Andrea Bargnani of the Knicks controls the ball

Andrea Bargnani of the Knicks controls the ball against the Milwaukee Bucks at Madison Square Garden. (Oct. 30, 2013) (Credit: Jim McIsaac)

It was supposed to be a new beginning for Andrea Bargnani.

Traded from Toronto to the Knicks in July, Bargnani has a new uniform, new teammates and a new group of hometown fans. Unfortunately for the 7-foot Italian, he also had the same old shooting problems that had plagued him last year in Toronto and in the preseason here with the Knicks.

It took a little more than one quarter as a Knick for Bargnani to hear his first boos at the Garden as fans began to jeer after he missed his fourth consecutive field goal in the second quarter of Wednesday night's 90-83 win over the Milwaukee Bucks. Bargnani, whom the Knicks were hoping would be a secondary scoring option behind Carmelo Anthony, picked up his game somewhat in the second half, finishing with six points and shooting 3-for-9 in 17 minutes of play.

Bargnani's teammates and coach, however, believe that it's only a matter of time before he gets comfortable with their offense and his new surroundings and becomes the scorer they need him to be.

"This is New York. It's the Garden. And it's the show," center Tyson Chandler said. "Once he gets past all of that he'll be fine. All of his teammates love him and we think he's going to be the key. He's going to be huge for us."

Though it's hard to get terribly concerned about statistics in the preseason, Bargnani's numbers were far from huge. He finished the preseason shooting just 38 percent from the field (24-for-63). He also missed 12 of his 15 three-point attempts. With Bargnani on the floor in the preseason, the Knicks were outscored by 65 points.

Bargnani, who started all seven preseason games, did not start Wednesday night because coach Mike Woodson decided that it was better to go with a smaller, three-guard lineup against the Bucks. He could start Thursday night in Chicago, but even if he doesn't, coach Mike Woodson is committed to getting him more playing time.

"I think it's both just understanding what I want and [him] trying to find his niche in terms of what he's capable of doing," Woodson said of the reasons behind Bargnani's struggles. "I understand the young man; I've just got to help him more. There's not a whole lot he's not doing. He's trying to give effort. I've got to help him. It's just the first game: We've got a long way to go. He'll be fine."

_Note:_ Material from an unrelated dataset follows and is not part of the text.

We ran r2SCAN meta-GGA on In(SeO3)F (space group P-1) and found that its elastic constant (C45) is 2.3 GPa, its elastic constant (C46) is -2.0 GPa and its elastic constant (C56) is 2.3 GPa. When Sc$_3$Co$_2$Ga$_9$ (space group Immm) is calculated with r2SCAN meta-GGA, the elastic constant (C11) is 204 GPa, the elastic constant (C12) is 86.9 GPa, the elastic constant (C13) is 54.1 GPa, the elastic constant (C22) is 172 GPa, the elastic constant (C23) is 50.4 GPa and the elastic constant (C33) is 194 GPa. We ran r2SCAN meta-GGA on TaW (space group C2/m) and found that its elastic constant (C46) is 1.6 GPa. When Ca$_3$Zn$_2$Al$_4$ (space group C2/m) is calculated with r2SCAN meta-GGA, the elastic constant (C11) is 107 GPa, the elastic constant (C12) is 27.5 GPa, the elastic constant (C13) is 20.2 GPa, the elastic constant (C22) is 127 GPa, the elastic constant (C23) is 27.5 GPa and the elastic constant (C33) is 97.1 GPa. We ran r2SCAN meta-GGA on LaSe2F (space group P-1) and found that its elastic constant (C24) is 1.2 GPa, its elastic constant (C25) is -1.9 GPa, its elastic constant (C26) is -0.4 GPa, its elastic constant (C34) is 2.5 GPa, its elastic constant (C35) is -11.5 GPa and its elastic constant (C36) is 2.7 GPa. When Sc$_2$Rh$_3$Al (space group Cmmm) is calculated with r2SCAN meta-GGA, the elastic constant (C11) is 256 GPa, the elastic constant (C12) is 133 GPa, the elastic constant (C13) is 114 GPa, the elastic constant (C22) is 259 GPa, the elastic constant (C23) is 116 GPa and the elastic constant (C33) is 263 GPa. When Tl$_5$Te$_2$Br (space group I4/mcm) is calculated with r2SCAN+rVV10, the elastic constant (C11) is 46.1 GPa, the elastic constant (C12) is 18.4 GPa, the elastic constant (C13) is 14.5 GPa, the elastic constant (C33) is 42.6 GPa, the elastic constant (C44) is 11.6 GPa and the elastic constant (C66) is 13.1 GPa. When InWO$_2$ (space group C2/m) is calculated with r2SCAN+U, the elastic constant (C44) is 32.6 GPa, the elastic constant (C55) is 34.6 GPa, the elastic constant (C66) is 4.3 GPa, the elastic constant (C15) is 12.9 GPa, the elastic constant (C25) is -5.9 GPa and the elastic constant (C35) is 3.5 GPa. We ran r2SCAN meta-GGA on Ba$_3$SrPa$_2$O$_9$ (space group C2) and found that its elastic constant (C11) is 145 GPa, its elastic constant (C12) is 71.4 GPa, its elastic constant (C13) is 75.6 GPa, its elastic constant (C22) is 181 GPa, its elastic constant (C23) is 73.3 GPa and its elastic constant (C33) is 159 GPa. When TiNi$_2$Pd$_3$ (space group Cmmm) is calculated with r2SCAN meta-GGA, the elastic constant (C44) is 102 GPa, the elastic constant (C55) is 106 GPa and the elastic constant (C66) is 108 GPa. We ran r2SCAN meta-GGA on DyV$_6$Sn$_6$ (space group P6/mmm) and found that its elastic constant (C11) is 253 GPa, its elastic constant (C12) is 74.7 GPa, its elastic constant (C13) is 59.9 GPa, its elastic constant (C33) is 269 GPa and its elastic constant (C44) is 80.6 GPa. We ran r2SCAN meta-GGA on Sc$_6$RhO$_{12}$ (space group R$\bar{3}$) and found that its elastic constant (C15) is 15.3 GPa. We ran r2SCAN meta-GGA on SrPt3In3 (space group Pmmn) and found that its elastic constant (C44) is 22.4 GPa, its elastic constant (C55) is 15.9 GPa and its elastic constant (C66) is 46.0 GPa. We ran r2SCAN meta-GGA on BaNi$_2$Ga$_3$ (space group Cmcm) and found that its elastic constant (C44) is 67.5 GPa, its elastic constant (C55) is 52.4 GPa and its elastic constant (C66) is 42.0 GPa. When Ti$_3$Nb$_4$Mo$_2$ (space group C2/m) is calculated with r2SCAN meta-GGA, the elastic constant (C44) is 43.0 GPa, the elastic constant (C55) is 41.2 GPa, the elastic constant (C66) is 19.1 GPa, the elastic constant (C15) is -8.4 GPa, the elastic constant (C25) is 1.1 GPa and the elastic constant (C35) is -6.1 GPa. We ran r2SCAN meta-GGA on LaYCu$_2$ (space group Amm2) and found that its elastic constant (C44) is 5.2 GPa, its elastic constant (C55) is 26.7 GPa and its elastic constant (C66) is 25.1 GPa. We ran r2SCAN+U on Ni2MnRhO6 (space group R3) and found that its elastic constant (C11) is 339 GPa, its elastic constant (C12) is 147 GPa, its elastic constant (C13) is 152 GPa, its elastic constant (C33) is 303 GPa, its elastic constant (C44) is 125 GPa and its elastic constant (C14) is -10.8 GPa. When CrTiSe4 (space group P2/m) is calculated with r2SCAN+rVV10, the elastic constant (C44) is 13.9 GPa, the elastic constant (C55) is 14.6 GPa, the elastic constant (C66) is 35.5 GPa, the elastic constant (C15) is -6.6 GPa, the elastic constant (C25) is 5.7 GPa and the elastic constant (C35) is 0.7 GPa. We ran r2SCAN meta-GGA on Hf$_3$MoMn$_8$ (space group P1) and found that its elastic constant (C11) is 209 GPa, its elastic constant (C12) is 23.4 GPa, its elastic constant (C13) is 37.4 GPa, its elastic constant (C22) is 209 GPa, its elastic constant (C23) is 26.3 GPa and its elastic constant (C33) is 226 GPa. When Ca3Si5 (space group P-62m) is calculated with r2SCAN meta-GGA, the elastic constant (C11) is 117 GPa, the elastic constant (C12) is 22.0 GPa, the elastic constant (C13) is 25.8 GPa, the elastic constant (C33) is 102 GPa and the elastic constant (C44) is 37.8 GPa. When MoO3-II (space group P21/m) is calculated with r2SCAN+rVV10, the elastic constant (C44) is 46.2 GPa, the elastic constant (C55) is 42.4 GPa, the elastic constant (C66) is 70.7 GPa, the elastic constant (C15) is -4.9 GPa, the elastic constant (C25) is 7.6 GPa and the elastic constant (C35) is 2.7 GPa. When CdGe$_2$O$_5$ (space group P$\bar{1}$) is calculated with r2SCAN meta-GGA, the elastic constant (C44) is 80.6 GPa, the elastic constant (C55) is 69.0 GPa, the elastic constant (C66) is 55.9 GPa, the elastic constant (C14) is 5.3 GPa, the elastic constant (C15) is 41.4 GPa and the elastic constant (C16) is -47.4 GPa. We ran r2SCAN meta-GGA on MnPtZn (space group Imm2) and found that its elastic constant (C11) is 260 GPa, its elastic constant (C12) is 120 GPa, its elastic constant (C13) is 70.2 GPa, its elastic constant (C22) is 195 GPa, its elastic constant (C23) is 139 GPa and its elastic constant (C33) is 251 GPa. When CuInTiSe$_3$ (space group P2$_1$/m) is calculated with r2SCAN meta-GGA, the elastic constant (C46) is 3.5 GPa. We ran r2SCAN meta-GGA on Sc$_6$PSe$_3$S$_2$ (space group C2/m) and found that its elastic constant (C46) is 22.5 GPa. When LaCo (space group P6$_3$/mmc) is calculated with r2SCAN meta-GGA, the elastic constant (C11) is 92.6 GPa, the elastic constant (C12) is 52.2 GPa, the elastic constant (C13) is 23.0 GPa, the elastic constant (C33) is 142 GPa and the elastic constant (C44) is 15.9 GPa. When Ba$_2$RhPt$_3$Ge$_4$ (space group P$\bar{4}$m2) is calculated with r2SCAN meta-GGA (remark: elastically unstable), the elastic constant (C11) is 145 GPa, the elastic constant (C12) is 50.7 GPa, the elastic constant (C13) is 69.2 GPa, the elastic constant (C33) is 90.6 GPa, the elastic constant (C44) is 51.9 GPa and the elastic constant (C66) is -7.9 GPa. When Sr$_2$Pt$_4$Ga$_3$Si (space group P$\bar{4}$m2) is calculated with r2SCAN meta-GGA (remark: elastically unstable), the elastic constant (C11) is 147 GPa, the elastic constant (C12) is 65.6 GPa, the elastic constant (C13) is 105 GPa, the elastic constant (C33) is 143 GPa, the elastic constant (C44) is 39.5 GPa and the elastic constant (C66) is -13.2 GPa. When Ta$_3$InC (space group Cmcm) is calculated with r2SCAN meta-GGA, the elastic constant (C11) is 346 GPa, the elastic constant (C12) is 125 GPa, the elastic constant (C13) is 183 GPa, the elastic constant (C22) is 310 GPa, the elastic constant (C23) is 124 GPa and the elastic constant (C33) is 248 GPa. We ran r2SCAN meta-GGA on Y$_8$CoGa$_2$ (space group C2/m) and found that its elastic constant (C44) is 39.3 GPa, its elastic constant (C55) is 12.1 GPa, its elastic constant (C66) is 40.6 GPa, its elastic constant (C15) is 0.9 GPa, its elastic constant (C25) is 1.3 GPa and its elastic constant (C35) is -8.3 GPa. We ran r2SCAN meta-GGA on HfZnAl (space group Imma) and found that its elastic constant (C44) is 84.7 GPa, its elastic constant (C55) is 91.3 GPa and its elastic constant (C66) is 99.4 GPa. We ran r2SCAN+rVV10 on HTeO$_3$ (space group Pna2$_1$) and found that its elastic constant (C11) is 76.6 GPa, its elastic constant (C12) is 32.4 GPa, its elastic constant (C13) is 20.7 GPa, its elastic constant (C22) is 127 GPa, its elastic constant (C23) is 18.7 GPa and its elastic constant (C33) is 106 GPa.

Bargnani is hoping that the move to New York will rejuvenate his career after seven difficult years in Toronto. The No. 1 pick in the 2006 draft, Bargnani never panned out to be the next Dirk Nowitzki or Pau Gasol. During the past two seasons in Toronto, he appeared in 66 games.

After Wednesday night's game, however, he was feeling pretty good about his new team.

"I'm not concerned about my offense," Bargnani said. "It's never been a problem. I'm still out of rhythm right now. I'm not worried about my offense."